=== PASSAGE SHOWN ===
Ladies and Gentlemen:

     The undersigned hereby tenders to EIG Acquisition Corp., a Delaware
corporation (the "Purchaser") and an indirect wholly-owned subsidiary of
Solution 6 Holdings Limited, a New South Wales, Australia corporation (the
"Parent"), the above described shares of common stock, par value $.01 per share
(collectively, the "Shares"), of Elite Information Group, Inc., a Delaware
corporation (the "Company"), upon the terms and subject to the conditions set
forth in the Purchaser's Offer to Purchase dated December 21, 1999 (the "Offer
to Purchase"), and this Letter of Transmittal (which, together with any
amendments or supplements thereto or hereto, collectively constitute the
"Offer"), receipt of which is hereby acknowledged.

     Upon the terms of the Offer, subject to, and effective upon, acceptance for
payment of, and payment for, the Shares tendered herewith in accordance with the
terms of the Offer (including, if the Offer is extended or amended, the terms or
conditions of any such extension or amendment), the undersigned hereby sells,
assigns and transfers to, or upon the order of, the Purchaser all right, title
and interest in and to all the Shares that are being tendered hereby (and any
and all other Shares or other securities or rights issued or issuable in respect
of such Shares on or after December 14, 1999) and irrevocably constitutes and
appoints Citibank, N.A. ("the Depositary") the true and lawful agent and
attorney-in-fact of the undersigned with respect to such Shares (and any such
other Shares or securities or rights), with full power of substitution (such
power of attorney being deemed to be an irrevocable power coupled with an
interest), to (a) deliver certificates for such Shares (and any such other
Shares or securities or rights) or transfer ownership of such Shares (and any
such other Shares or securities or rights) on the account books maintained by
the Book-Entry Transfer Facility together, in any such case, with all
accompanying evidences of transfer and authenticity to, or upon the order of,
the Purchaser, (b) present such Shares (and any such other Shares or securities
or rights) for transfer on the Company's books and (c) receive all benefits and
otherwise exercise all rights of beneficial ownership of such Shares (and any
such other Shares or securities or rights), all in accordance with the terms of
the Offer.
===
ACTIVITIES —
1. List every company or corporation that the letter of transmittal mentions by its full name, including the bank.
2. According to the letter of transmittal, what is the par value per share of the common stock being tendered?
=== DATASET EXTRACT ===
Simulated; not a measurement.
{"material": "amorphous AlN", "defect": "Sc in place of Al", "method": "These results are calculated by density functional theory, in the hybrid HSE06 unless a key names another functional. The film is modelled by 6 periodic cells, with no surface, which were chosen from 12 for a low energy and a wide gap. First the learned potential PET-MAD-S 1.6 quenched them from the melt at about 100 K/ps, with springs to keep hot anions from pairing. r²SCAN then aged each by keeping whichever of over 100 local disturbances lowered it, and r²SCAN+rVV10 relaxed it to zero stress. Plain r²SCAN then relaxed its atoms once more. Each site is a random Al atom of a cell. The film only relaxes about the defect, and isn't melted or annealed with it, so an impurity that was there during growth may be bonded otherwise. Our plane-wave PAW DFT code relaxed each charge at fixed volume and spin, first in r²SCAN (500 eV) from distorted starts and from the neighbouring charges' structures, and then in HSE06 (450 eV) from the best of those, at the k-point (¼, ¼, ¼), with Γ too for the band edges. Spin–orbit coupling and zero-point motion are left out. Charged cells have Kumagai and Oba's correction, and vertical levels that of Gake et al., both in our own code, with the film's dielectric constants from perturbation theory in r²SCAN, at Γ in one to three of its cells.", "known_error": "In our tests, mostly on vacancies, H and main-group guests in oxides and nitrides, a site's thermodynamic level in HSE06 moved by 0.05 eV in VASP at the same structures (root mean square), by 0.2 in a cell four times as large, and by 0.2 with 60% more starts, which moved a mean of six sites by 0.1. Most hardly moved, and a few by 1 eV or more. Those starts moved HSE06's vertical levels by 0.4 eV, and formation energies in both HSE06 and r²SCAN by 0.2, apart from two sites in Si₃N₄. Where we compared them, HSE06's gaps of such cells lay from about 1.5 eV under measured ones (SiO₂ and AlN) to about 1 over (Nb₂O₅), so whether a level near an edge is in a real film's gap isn't settled.", "check_against_measurements": "We found no measured level of an identified defect in an amorphous nitride. In HSE06, eleven vertical levels in amorphous oxides were 0.9 eV from measured absorption, photoemission and detrapping energies (root mean square), which misses our bar of 0.6, though an absorption also has the attraction that these leave out. The error in a change was 1.2 eV, against 2.1 for predicting none. HSE06's thermodynamic levels in two silicate glasses failed against redox potentials in melts: under 80% of pairs were in order, and changes were worse than predicting none. A melt compensates each charge and these cells don't, and the errors follow the defect's charge, by about 1 eV for each unit.", "definitions": "A level is the Fermi level at which two relaxed charges are equal in energy, whatever barrier lies between them. A vertical level keeps the atoms of its first charge, and has no attraction between electron and hole. Each method's edges are its own highest filled and lowest empty levels of the same cell with nothing added. They can be tail states, and they and the film's own traps can lie on the miscoordinated atoms that a fast quench leaves. U is the level at which a charge gains an electron less that at which it loses one. It is given only at sites where every carrier is on or beside the defect, and the spin on the Sc changes in both steps with no bond between anions made or broken, so its mean needn't be the difference of the mean levels. A carrier counts as spread if under about half of it lies in a sphere of 15 atoms' volume. So small a cell can't hold a shallow, hydrogen-like state. A state with no unpaired electron is spin-restricted. Each method has its own state of each charge, which is the lowest that it found, except that one with a spread carrier has to be 0.7 eV lower to count, and one with a carrier trapped elsewhere 0.5 eV. Charges that weren't tried can be lower, as the film itself can trap further carriers. A bond is any contact within 0.45 Å of the covalent radii's sum that no third atom bridges at over 80°. Formation energies have the Fermi level at the method's own valence edge, and exchange atoms with hcp Sc and fcc Al. They leave out what the glass itself gained, where undoing the defect shows a gain. If the Sc held all the change, its formal valence would be the charge plus 3. An atom's spin or share is that in its Voronoi cell.", "charges_tried": ["+1", "0", "−1"], "site": "4 of 6", "place_angstrom": [0.08, 3.07, 1.51], "bonds_of_the_Al_that_was_there_in_r2scan": "N at 1.87, N at 1.87, N at 1.89, N at 1.95 Å", "the_host_cells_atoms_by_number_of_bonds_in_r2scan": {"Al": {"3": 1, "4": 46, "5": 7}, "N": {"3": 2, "4": 48, "5": 4}}, "structure_before_relaxing_made_from_the_r2scan_host": {"lattice_angstrom": [[10.64, 0.032, 0.076], [0.032, 10.43, -0.013], [0.077, -0.012, 10.576]], "positions_angstrom": {"Al1": [3.07, 3.38, 2.06], "Al2": [7.61, 7.32, 9.14], "Al3": [1.9, 0.42, 2.37], "Al4": [6.91, 9.7, 7.5], "Al5": [1.07, 4.01, 9.24], "Al6": [3.05, 5.89, 10.3], "Al7": [10.5, 1.34, 9.67], "Al8": [6.31, 9.8, 10.33], "Al9": [8.02, 2.43, 0.24], "Al10": [1.27, 5.25, 1.97], "Al11": [1.9, 6.52, 4.48], "Al12": [4.07, 3.33, 9.37], "Al13": [9.0, 4.56, 8.73], "Al14": [5.57, 10.04, 2.49], "Al15": [0.2, 6.33, 6.88], "Al16": [3.34, 9.03, 0.44], "Al17": [6.84, 1.03, 5.59], "Al18": [6.19, 1.98, 8.67], "Al19": [9.83, 1.32, 5.18], "Al20": [0.32, 9.42, 4.92], "Al21": [7.14, 7.57, 1.67], "Al22": [8.48, 9.58, 3.5], "Al23": [8.55, 4.41, 5.58], "Al24": [6.03, 8.56, 4.52], "Al25": [3.07, 5.5, 7.19], "Al26": [9.64, 6.77, 3.81], "Al27": [3.93, 2.73, 6.53], "Al28": [3.9, 0.07, 8.43], "Al29": [5.58, 2.26, 0.91], "Al30": [10.1, 0.77, 2.19], "Al31": [7.27, 4.97, 2.44], "Al32": [9.98, 9.31, 7.76], "Al33": [0.58, 8.18, 1.86], "Al34": [7.62, 2.28, 3.06], "Al35": [5.61, 3.94, 4.78], "Al36": [4.65, 7.67, 8.6], "Al37": [6.13, 4.9, 7.8], "Al38": [1.31, 8.48, 9.44], "Al39": [6.55, 5.11, 10.47], "Al40": [1.56, 1.09, 7.09], "Al41": [4.76, 6.52, 5.56], "Al42": [9.36, 9.02, 0.22], "Al43": [3.12, 8.49, 3.56], "Al44": [0.72, 3.85, 6.39], "Al45": [4.42, 5.67, 2.53], "Al46": [8.21, 7.48, 5.93], "Al47": [4.45, 10.44, 5.56], "Al48": [2.36, 1.4, 10.29], "Al49": [4.65, 2.03, 3.53], "Al50": [9.65, 6.08, 0.57], "Al51": [1.67, 2.32, 4.13], "Al52": [2.36, 8.47, 6.65], "Al53": [8.63, 2.49, 7.47], "N54": [3.01, 5.25, 1.38], "N55": [9.71, 9.47, 2.03], "N56": [10.6, 0.18, 6.51], "N57": [4.95, 9.48, 0.95], "N58": [7.79, 4.22, 7.28], "N59": [4.72, 4.62, 6.38], "N60": [1.64, 5.47, 5.97], "N61": [10.68, 4.83, 8.02], "N62": [0.83, 1.36, 0.94], "N63": [3.75, 7.24, 6.98], "N64": [3.74, 6.7, 3.94], "N65": [1.8, 8.37, 4.89], "N66": [5.96, 6.11, 1.59], "N67": [8.29, 8.37, 7.62], "N68": [3.0, 1.65, 3.05], "N69": [4.53, 3.91, 3.27], "N70": [0.29, 4.58, 0.42], "N71": [9.78, 2.97, 5.95], "N72": [6.18, 9.81, 5.86], "N73": [5.14, 1.95, 5.31], "N74": [9.07, 2.22, 1.83], "N75": [2.22, 9.07, 2.0], "N76": [7.67, 8.48, 10.61], "N77": [9.43, 6.05, 5.59], "N78": [1.22, 3.64, 2.88], "N79": [6.49, 6.97, 5.33], "N80": [6.93, 3.66, 1.12], "N81": [2.08, 2.57, 5.98], "N82": [2.85, 4.7, 8.9], "N83": [5.98, 6.44, 8.87], "N84": [4.34, 1.9, 8.16], "N85": [7.38, 3.95, 4.11], "N86": [0.79, 7.99, 7.64], "N87": [1.35, 2.11, 8.81], "N88": [9.18, 2.68, 9.31], "N89": [6.01, 1.41, 2.54], "N90": [8.37, 5.76, 9.91], "N91": [7.35, 1.2, 7.38], "N92": [10.2, 10.01, 9.45], "N93": [0.72, 6.65, 3.0], "N94": [8.64, 6.3, 2.25], "N95": [5.84, 3.79, 9.25], "N96": [2.64, 10.11, 9.72], "N97": [5.47, 9.42, 8.65], "N98": [0.48, 0.73, 3.77], "N99": [3.13, 7.59, 9.82], "N100": [10.71, 7.64, 0.24], "N101": [6.7, 1.21, 10.29], "N102": [3.04, 10.24, 6.79], "N103": [3.68, 2.52, 0.43], "N104": [9.35, 8.5, 4.69], "N105": [8.22, 0.94, 4.32], "N106": [6.93, 8.87, 2.96], "N107": [4.47, 9.58, 3.95], "Sc108": [0.08, 3.07, 1.51]}}, "gap_in_hse06_ev": 3.6, "gap_in_r2scan_ev": 2.86, "levels": [{"charges": "+1/0", "above_valence_edge_in_hse06_ev": 0.13, "below_conduction_edge_in_hse06_ev": 3.47, "above_valence_edge_in_r2scan_ev": -0.33, "notes_on_hse06": ["Here a carrier lies mainly on the film's atoms beyond the defect's first neighbours at charge +1, in a trap that the film has anyway or that the defect made."]}, {"charges": "0/−1", "above_valence_edge_in_hse06_ev": 3.84, "below_conduction_edge_in_hse06_ev": -0.24, "above_valence_edge_in_r2scan_ev": 3.23, "notes_on_hse06": ["Here it lies above the conduction edge, so charge −1 is at best metastable."]}], "vertical_levels": [{"from_charge": "−1", "to_charge": "0", "above_valence_edge_in_hse06_ev": 3.08, "below_conduction_edge_in_hse06_ev": 0.52}], "gained_by_the_glass_itself_in_hse06_ev": 0.15, "gained_by_the_glass_itself_in_r2scan_ev": 0.15, "states_in_hse06": [{"charge": "+1", "unpaired_electrons": 1, "carriers": "some trapped elsewhere in the film", "lowest_of_the_charges_tried_at_fermi_levels": "below 0.13 eV", "formation_energy_in_r2scan_ev": -0.29, "correction_included_in_hse06_ev": 0.31, "bonds_of_the_added_Sc": "N at 2.04, N at 2.11, N at 2.13, N at 2.43, N at 2.44 Å", "atoms_with_most_spin": [{"atom": "N80", "spin": 0.57, "from_the_added_atom_angstrom": 3.6, "bonds": "Al at 1.88, Al at 1.95, Al at 1.99, Al at 2.07 Å"}, {"atom": "N95", "spin": 0.23, "from_the_added_atom_angstrom": 5.4, "bonds": "Al at 1.86, Al at 1.92, Al at 1.97, Al at 1.98 Å"}], "other_minima": [{"uncorrected_energy_over_this_in_hse06_ev": 0.52, "unpaired_electrons": 1, "carriers": "on or beside the defect"}], "unpaired_electrons_tried_in_either_method": [1], "starts": {"HSE06": 3, "r²SCAN": 11}, "largest_force_ev_per_angstrom": 0.011, "relaxed_positions_of_atoms_that_moved_over_0.15_angstrom": {"Al6": [2.67, 5.83, 10.3], "Al9": [7.93, 2.31, 0.17], "Al10": [1.44, 5.38, 2.03], "Al21": [6.53, 7.91, 1.44], "Al26": [9.78, 6.58, 3.8], "Al34": [7.55, 2.13, 3.15], "Al39": [6.59, 5.3, 10.42], "Al50": [9.79, 6.11, 0.5], "N57": [5.08, 9.14, 1.0], "N66": [6.12, 6.11, 1.61], "N70": [0.67, 4.86, 0.26], "N74": [8.82, 2.11, 1.81], "N78": [1.28, 3.77, 2.92], "N93": [0.85, 6.77, 3.02], "N94": [9.15, 5.56, 2.27], "Sc108": [-0.27, 3.5, 1.61]}}, {"charge": "0", "unpaired_electrons": 0, "lowest_of_the_charges_tried_at_fermi_levels": "above 0.13 eV", "formation_energy_in_r2scan_ev": -0.61, "bonds_of_the_added_Sc": "N at 2.05, N at 2.09, N at 2.14, N at 2.44, N at 2.46 Å", "unpaired_electrons_tried_in_either_method": [0], "starts": {"HSE06": 1, "r²SCAN": 9}, "largest_force_ev_per_angstrom": 0.033, "relaxed_positions_of_atoms_that_moved_over_0.15_angstrom": {"Al6": [2.68, 5.82, 10.3], "Al10": [1.44, 5.37, 2.03], "Al21": [6.52, 7.9, 1.43], "Al26": [9.77, 6.59, 3.8], "N57": [5.08, 9.15, 1.0], "N66": [6.11, 6.13, 1.64], "N70": [0.66, 4.85, 0.27], "N74": [8.87, 2.06, 1.81], "N93": [0.85, 6.76, 3.02], "N94": [9.16, 5.56, 2.28], "Sc108": [-0.28, 3.49, 1.63]}}, {"charge": "−1", "unpaired_electrons": 1, "carriers": "on or beside the defect", "formation_energy_in_r2scan_ev": 2.62, "correction_included_in_hse06_ev": 0.07, "bonds_of_the_added_Sc": "N at 2.11, N at 2.11, N at 2.35, N at 2.47, N at 2.61 Å", "atoms_with_most_spin": [{"atom": "Sc108", "spin": 0.54}], "other_minima": [{"uncorrected_energy_over_this_in_hse06_ev": 0.25, "unpaired_electrons": 1}], "unpaired_electrons_tried_in_either_method": [1], "starts": {"HSE06": 2, "r²SCAN": 9}, "largest_force_ev_per_angstrom": 0.047, "relaxed_positions_of_atoms_that_moved_over_0.15_angstrom": {"Al6": [2.64, 5.82, 10.31], "Al10": [1.43, 5.33, 2.01], "Al21": [6.53, 7.9, 1.43], "Al26": [9.77, 6.6, 3.79], "Al50": [9.79, 6.1, 0.51], "N57": [5.09, 9.14, 1.0], "N70": [0.68, 4.9, 0.26], "N74": [8.85, 1.93, 1.74], "N78": [1.36, 3.77, 2.95], "N93": [0.86, 6.74, 3.01], "N94": [9.11, 5.65, 2.27], "Sc108": [-0.38, 3.47, 1.78]}}]}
===
ANSWERS BY ITEM —
1.
- EIG Acquisition Corp.
- Solution 6 Holdings Limited
- Elite Information Group, Inc.
- Citibank, N.A.

2. $.01 per share